_What is needed_: State how many lines in the listing below hold the string "crystal"; nothing else is wanted.

★ ★ ★ ★ ★

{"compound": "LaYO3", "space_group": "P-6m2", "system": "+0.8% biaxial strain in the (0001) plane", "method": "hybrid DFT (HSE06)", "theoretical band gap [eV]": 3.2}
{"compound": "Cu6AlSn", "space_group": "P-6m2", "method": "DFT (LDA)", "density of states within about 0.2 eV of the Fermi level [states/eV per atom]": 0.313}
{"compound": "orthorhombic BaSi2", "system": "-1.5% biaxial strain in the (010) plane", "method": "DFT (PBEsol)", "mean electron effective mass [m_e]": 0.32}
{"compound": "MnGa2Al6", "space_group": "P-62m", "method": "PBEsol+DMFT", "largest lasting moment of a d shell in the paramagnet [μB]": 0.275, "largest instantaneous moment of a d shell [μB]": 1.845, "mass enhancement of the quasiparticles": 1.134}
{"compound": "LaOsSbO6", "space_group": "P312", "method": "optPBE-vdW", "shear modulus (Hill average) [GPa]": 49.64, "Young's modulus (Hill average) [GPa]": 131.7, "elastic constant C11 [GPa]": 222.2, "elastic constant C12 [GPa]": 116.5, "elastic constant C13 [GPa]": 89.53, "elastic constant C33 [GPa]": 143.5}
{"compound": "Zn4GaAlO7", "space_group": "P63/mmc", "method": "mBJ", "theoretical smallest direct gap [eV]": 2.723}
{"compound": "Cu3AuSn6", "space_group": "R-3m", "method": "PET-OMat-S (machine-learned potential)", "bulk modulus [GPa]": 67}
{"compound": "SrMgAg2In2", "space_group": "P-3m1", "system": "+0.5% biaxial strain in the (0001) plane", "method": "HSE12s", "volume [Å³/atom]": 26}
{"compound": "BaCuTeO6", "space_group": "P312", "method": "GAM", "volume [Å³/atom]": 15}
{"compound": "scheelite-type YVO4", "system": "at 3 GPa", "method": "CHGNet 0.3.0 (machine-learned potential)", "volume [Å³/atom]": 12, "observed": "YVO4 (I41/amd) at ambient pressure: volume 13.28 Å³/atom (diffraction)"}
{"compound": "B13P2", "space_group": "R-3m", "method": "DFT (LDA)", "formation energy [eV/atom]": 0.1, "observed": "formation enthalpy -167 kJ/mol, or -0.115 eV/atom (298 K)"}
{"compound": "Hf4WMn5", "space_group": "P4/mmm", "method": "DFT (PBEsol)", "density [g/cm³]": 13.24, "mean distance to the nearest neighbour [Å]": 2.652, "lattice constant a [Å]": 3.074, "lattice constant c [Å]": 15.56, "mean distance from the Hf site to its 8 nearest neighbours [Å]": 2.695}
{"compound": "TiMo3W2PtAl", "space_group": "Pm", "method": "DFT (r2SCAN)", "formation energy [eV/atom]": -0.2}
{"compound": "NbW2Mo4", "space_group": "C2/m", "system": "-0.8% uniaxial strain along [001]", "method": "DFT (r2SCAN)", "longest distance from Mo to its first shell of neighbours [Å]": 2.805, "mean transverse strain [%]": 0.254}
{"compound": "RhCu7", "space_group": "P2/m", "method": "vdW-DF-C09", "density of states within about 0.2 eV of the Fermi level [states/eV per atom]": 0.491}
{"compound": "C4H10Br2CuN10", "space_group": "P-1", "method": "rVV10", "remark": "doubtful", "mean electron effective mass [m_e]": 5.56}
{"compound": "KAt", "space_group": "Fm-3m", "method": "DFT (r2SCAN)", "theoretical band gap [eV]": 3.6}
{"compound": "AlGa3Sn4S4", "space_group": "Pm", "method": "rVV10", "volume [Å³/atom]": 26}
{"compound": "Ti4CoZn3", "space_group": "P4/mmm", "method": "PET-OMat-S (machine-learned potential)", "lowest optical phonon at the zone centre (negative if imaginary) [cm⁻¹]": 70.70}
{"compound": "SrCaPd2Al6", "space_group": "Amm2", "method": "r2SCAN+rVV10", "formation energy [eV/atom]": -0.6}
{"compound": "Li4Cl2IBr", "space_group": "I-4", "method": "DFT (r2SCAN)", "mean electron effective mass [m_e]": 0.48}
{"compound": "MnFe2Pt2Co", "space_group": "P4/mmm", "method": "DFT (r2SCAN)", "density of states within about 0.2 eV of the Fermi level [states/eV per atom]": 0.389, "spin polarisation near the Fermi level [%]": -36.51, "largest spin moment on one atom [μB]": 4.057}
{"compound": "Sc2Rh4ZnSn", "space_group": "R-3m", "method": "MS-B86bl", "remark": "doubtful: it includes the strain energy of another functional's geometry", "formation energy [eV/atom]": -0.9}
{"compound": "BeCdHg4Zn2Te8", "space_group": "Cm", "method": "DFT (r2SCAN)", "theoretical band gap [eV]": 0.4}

★ ★ ★ ★ ★

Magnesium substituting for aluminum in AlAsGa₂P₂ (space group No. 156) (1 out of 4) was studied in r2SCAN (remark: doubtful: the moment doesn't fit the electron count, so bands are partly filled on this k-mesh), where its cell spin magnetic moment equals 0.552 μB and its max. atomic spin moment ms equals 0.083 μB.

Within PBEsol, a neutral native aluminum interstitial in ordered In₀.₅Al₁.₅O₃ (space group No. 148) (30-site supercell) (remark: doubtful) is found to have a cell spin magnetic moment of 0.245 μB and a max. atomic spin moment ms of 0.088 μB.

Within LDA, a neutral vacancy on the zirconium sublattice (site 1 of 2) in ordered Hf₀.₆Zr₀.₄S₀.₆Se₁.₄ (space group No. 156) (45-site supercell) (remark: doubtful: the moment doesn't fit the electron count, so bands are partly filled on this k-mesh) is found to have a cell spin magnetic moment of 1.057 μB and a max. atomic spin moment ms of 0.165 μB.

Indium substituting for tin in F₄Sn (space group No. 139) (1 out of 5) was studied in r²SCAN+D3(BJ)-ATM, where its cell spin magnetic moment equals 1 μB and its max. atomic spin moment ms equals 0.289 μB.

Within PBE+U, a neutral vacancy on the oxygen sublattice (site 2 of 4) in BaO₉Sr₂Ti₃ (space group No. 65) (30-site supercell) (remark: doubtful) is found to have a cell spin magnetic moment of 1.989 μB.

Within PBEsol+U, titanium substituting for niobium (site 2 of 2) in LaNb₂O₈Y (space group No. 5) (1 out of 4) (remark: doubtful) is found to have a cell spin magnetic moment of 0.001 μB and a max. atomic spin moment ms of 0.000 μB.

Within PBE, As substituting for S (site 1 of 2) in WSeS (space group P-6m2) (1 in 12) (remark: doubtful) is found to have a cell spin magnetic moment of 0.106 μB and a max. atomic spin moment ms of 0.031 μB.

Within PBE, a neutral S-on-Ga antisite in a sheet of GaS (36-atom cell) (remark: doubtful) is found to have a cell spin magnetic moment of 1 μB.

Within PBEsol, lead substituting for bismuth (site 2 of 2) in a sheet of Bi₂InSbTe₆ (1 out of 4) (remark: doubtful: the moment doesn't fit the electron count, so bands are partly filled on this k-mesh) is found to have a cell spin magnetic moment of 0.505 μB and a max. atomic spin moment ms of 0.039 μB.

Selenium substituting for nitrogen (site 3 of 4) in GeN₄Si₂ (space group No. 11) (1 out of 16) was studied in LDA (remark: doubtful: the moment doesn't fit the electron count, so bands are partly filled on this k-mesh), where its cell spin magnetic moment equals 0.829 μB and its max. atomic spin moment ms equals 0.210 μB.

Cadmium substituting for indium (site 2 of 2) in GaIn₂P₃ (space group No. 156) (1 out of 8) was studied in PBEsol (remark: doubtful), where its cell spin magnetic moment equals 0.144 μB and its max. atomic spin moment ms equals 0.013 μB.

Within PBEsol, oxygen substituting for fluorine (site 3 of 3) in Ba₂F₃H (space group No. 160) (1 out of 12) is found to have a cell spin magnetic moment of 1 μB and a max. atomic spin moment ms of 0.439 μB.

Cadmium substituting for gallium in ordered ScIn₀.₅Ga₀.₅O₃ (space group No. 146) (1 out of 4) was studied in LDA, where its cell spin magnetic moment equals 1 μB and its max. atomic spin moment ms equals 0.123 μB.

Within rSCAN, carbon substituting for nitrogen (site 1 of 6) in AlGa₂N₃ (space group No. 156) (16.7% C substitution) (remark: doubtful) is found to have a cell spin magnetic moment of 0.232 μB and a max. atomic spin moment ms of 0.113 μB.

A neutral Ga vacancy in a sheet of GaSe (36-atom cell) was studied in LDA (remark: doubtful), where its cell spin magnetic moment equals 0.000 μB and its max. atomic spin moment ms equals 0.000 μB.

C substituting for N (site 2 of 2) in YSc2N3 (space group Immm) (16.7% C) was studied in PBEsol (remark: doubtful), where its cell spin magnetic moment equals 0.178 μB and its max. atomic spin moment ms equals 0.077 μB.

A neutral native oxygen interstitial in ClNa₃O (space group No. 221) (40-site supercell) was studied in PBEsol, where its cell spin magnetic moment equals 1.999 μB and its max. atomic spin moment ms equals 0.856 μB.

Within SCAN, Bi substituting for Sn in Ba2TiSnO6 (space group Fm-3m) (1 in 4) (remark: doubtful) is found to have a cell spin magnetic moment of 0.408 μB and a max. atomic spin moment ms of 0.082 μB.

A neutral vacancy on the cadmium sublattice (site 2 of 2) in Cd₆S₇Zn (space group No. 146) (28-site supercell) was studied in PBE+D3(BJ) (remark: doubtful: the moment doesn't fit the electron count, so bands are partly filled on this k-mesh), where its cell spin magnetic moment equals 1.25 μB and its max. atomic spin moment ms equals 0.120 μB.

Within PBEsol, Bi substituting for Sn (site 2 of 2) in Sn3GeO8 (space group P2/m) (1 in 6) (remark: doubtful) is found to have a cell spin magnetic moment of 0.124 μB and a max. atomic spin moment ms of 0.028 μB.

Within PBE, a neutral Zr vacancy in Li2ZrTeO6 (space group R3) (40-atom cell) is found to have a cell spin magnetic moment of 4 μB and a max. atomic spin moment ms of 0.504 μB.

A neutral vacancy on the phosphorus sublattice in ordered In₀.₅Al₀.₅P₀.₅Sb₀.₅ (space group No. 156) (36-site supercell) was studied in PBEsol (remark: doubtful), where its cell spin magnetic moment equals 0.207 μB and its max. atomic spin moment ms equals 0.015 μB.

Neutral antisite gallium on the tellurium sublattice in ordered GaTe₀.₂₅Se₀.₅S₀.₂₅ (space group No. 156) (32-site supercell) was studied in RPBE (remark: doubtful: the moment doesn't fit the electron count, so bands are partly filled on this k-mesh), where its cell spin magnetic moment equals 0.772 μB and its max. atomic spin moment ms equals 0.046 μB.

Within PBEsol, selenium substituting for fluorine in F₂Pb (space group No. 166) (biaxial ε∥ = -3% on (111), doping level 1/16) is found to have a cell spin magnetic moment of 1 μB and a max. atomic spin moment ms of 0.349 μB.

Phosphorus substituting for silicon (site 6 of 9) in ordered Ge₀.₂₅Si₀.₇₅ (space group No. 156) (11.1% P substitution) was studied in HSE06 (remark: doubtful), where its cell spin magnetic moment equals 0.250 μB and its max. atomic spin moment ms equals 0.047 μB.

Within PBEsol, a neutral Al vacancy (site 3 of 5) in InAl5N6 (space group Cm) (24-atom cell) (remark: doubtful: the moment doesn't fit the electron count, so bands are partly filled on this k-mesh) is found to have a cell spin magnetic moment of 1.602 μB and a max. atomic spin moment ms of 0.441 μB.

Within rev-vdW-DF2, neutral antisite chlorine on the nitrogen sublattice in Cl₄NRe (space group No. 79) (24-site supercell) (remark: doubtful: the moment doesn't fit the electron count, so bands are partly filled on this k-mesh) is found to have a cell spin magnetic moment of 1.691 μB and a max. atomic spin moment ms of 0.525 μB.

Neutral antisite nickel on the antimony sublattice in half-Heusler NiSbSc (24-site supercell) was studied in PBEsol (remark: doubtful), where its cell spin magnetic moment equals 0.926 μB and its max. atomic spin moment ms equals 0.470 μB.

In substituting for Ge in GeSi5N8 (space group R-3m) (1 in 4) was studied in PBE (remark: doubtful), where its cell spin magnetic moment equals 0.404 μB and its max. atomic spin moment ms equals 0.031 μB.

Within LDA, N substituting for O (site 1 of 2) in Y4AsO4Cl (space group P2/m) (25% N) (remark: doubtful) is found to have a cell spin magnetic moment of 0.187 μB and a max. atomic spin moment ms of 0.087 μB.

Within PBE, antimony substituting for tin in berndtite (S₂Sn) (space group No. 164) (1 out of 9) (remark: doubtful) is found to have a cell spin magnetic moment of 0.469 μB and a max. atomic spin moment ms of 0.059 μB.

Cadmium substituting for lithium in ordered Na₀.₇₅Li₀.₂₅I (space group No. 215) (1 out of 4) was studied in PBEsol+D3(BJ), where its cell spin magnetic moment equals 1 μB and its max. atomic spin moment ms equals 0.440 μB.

★ ★ ★ ★ ★

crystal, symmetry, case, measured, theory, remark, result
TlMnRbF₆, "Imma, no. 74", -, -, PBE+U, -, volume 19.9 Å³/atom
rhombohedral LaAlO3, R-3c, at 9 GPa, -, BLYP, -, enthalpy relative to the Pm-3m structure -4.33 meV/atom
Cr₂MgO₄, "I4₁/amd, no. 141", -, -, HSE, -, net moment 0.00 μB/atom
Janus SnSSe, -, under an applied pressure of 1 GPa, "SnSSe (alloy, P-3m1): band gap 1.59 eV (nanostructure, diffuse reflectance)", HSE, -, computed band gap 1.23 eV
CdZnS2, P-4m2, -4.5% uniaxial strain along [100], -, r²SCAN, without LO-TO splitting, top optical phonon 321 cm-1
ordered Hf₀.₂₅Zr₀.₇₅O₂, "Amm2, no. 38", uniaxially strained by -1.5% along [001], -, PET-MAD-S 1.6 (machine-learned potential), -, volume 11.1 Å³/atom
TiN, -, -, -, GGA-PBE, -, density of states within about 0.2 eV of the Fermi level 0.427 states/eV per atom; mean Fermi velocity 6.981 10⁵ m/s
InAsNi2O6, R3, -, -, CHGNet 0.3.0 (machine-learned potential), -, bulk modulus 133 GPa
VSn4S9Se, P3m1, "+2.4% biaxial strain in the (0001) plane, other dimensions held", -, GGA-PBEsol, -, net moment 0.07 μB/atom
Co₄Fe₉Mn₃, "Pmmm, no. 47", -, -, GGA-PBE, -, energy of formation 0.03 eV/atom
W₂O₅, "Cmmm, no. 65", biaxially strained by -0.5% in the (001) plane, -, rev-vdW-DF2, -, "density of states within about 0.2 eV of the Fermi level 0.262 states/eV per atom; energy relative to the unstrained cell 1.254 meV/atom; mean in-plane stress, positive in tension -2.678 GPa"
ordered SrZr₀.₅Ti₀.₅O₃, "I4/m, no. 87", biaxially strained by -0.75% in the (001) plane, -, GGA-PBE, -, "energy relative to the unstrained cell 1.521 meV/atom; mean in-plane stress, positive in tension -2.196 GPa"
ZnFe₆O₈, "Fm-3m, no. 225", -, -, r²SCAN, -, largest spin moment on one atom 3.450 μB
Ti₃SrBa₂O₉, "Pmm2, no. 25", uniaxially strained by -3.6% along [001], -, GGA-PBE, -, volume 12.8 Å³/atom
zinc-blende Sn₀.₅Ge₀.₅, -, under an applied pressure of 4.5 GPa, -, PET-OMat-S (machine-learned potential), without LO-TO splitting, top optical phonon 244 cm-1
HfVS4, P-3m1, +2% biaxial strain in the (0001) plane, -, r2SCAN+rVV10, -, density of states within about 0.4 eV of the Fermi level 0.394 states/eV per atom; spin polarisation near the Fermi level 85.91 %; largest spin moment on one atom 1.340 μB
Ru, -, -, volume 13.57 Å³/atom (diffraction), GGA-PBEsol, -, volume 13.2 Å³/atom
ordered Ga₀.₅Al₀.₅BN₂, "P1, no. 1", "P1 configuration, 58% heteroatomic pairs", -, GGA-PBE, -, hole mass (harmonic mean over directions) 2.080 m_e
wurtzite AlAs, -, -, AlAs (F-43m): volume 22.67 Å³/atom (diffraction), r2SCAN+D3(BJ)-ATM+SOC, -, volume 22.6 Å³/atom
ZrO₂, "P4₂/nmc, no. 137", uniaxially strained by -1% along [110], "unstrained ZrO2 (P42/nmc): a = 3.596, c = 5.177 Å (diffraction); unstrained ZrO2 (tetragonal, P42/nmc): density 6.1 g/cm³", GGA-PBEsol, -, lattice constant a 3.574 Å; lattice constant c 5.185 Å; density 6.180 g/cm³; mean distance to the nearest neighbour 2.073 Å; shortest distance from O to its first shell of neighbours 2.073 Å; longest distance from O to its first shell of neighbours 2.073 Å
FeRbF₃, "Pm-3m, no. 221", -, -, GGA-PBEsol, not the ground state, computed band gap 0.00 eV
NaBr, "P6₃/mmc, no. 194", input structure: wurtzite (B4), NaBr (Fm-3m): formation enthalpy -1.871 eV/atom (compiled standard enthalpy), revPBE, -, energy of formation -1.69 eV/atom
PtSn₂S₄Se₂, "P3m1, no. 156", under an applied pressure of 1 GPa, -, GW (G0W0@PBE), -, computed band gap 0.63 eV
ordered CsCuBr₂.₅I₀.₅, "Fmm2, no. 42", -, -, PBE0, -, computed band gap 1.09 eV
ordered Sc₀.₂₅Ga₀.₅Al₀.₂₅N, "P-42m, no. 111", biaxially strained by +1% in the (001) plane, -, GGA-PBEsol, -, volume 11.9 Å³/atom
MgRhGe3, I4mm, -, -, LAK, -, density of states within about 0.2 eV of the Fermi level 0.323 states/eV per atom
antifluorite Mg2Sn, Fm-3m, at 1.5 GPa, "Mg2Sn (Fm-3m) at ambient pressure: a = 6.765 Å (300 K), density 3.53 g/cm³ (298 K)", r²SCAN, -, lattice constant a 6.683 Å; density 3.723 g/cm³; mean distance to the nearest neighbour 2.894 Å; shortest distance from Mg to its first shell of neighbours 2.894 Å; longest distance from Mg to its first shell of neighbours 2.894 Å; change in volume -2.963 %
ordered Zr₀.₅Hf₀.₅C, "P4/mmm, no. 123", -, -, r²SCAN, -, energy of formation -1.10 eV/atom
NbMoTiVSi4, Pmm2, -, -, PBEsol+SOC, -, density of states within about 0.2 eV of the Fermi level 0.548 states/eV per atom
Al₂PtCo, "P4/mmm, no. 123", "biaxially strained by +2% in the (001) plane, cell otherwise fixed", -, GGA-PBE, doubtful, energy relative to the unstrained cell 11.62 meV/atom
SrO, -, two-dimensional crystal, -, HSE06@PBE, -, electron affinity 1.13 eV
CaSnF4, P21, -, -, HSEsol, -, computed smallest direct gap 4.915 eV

★ ★ ★ ★ ★

_Answer space_: 2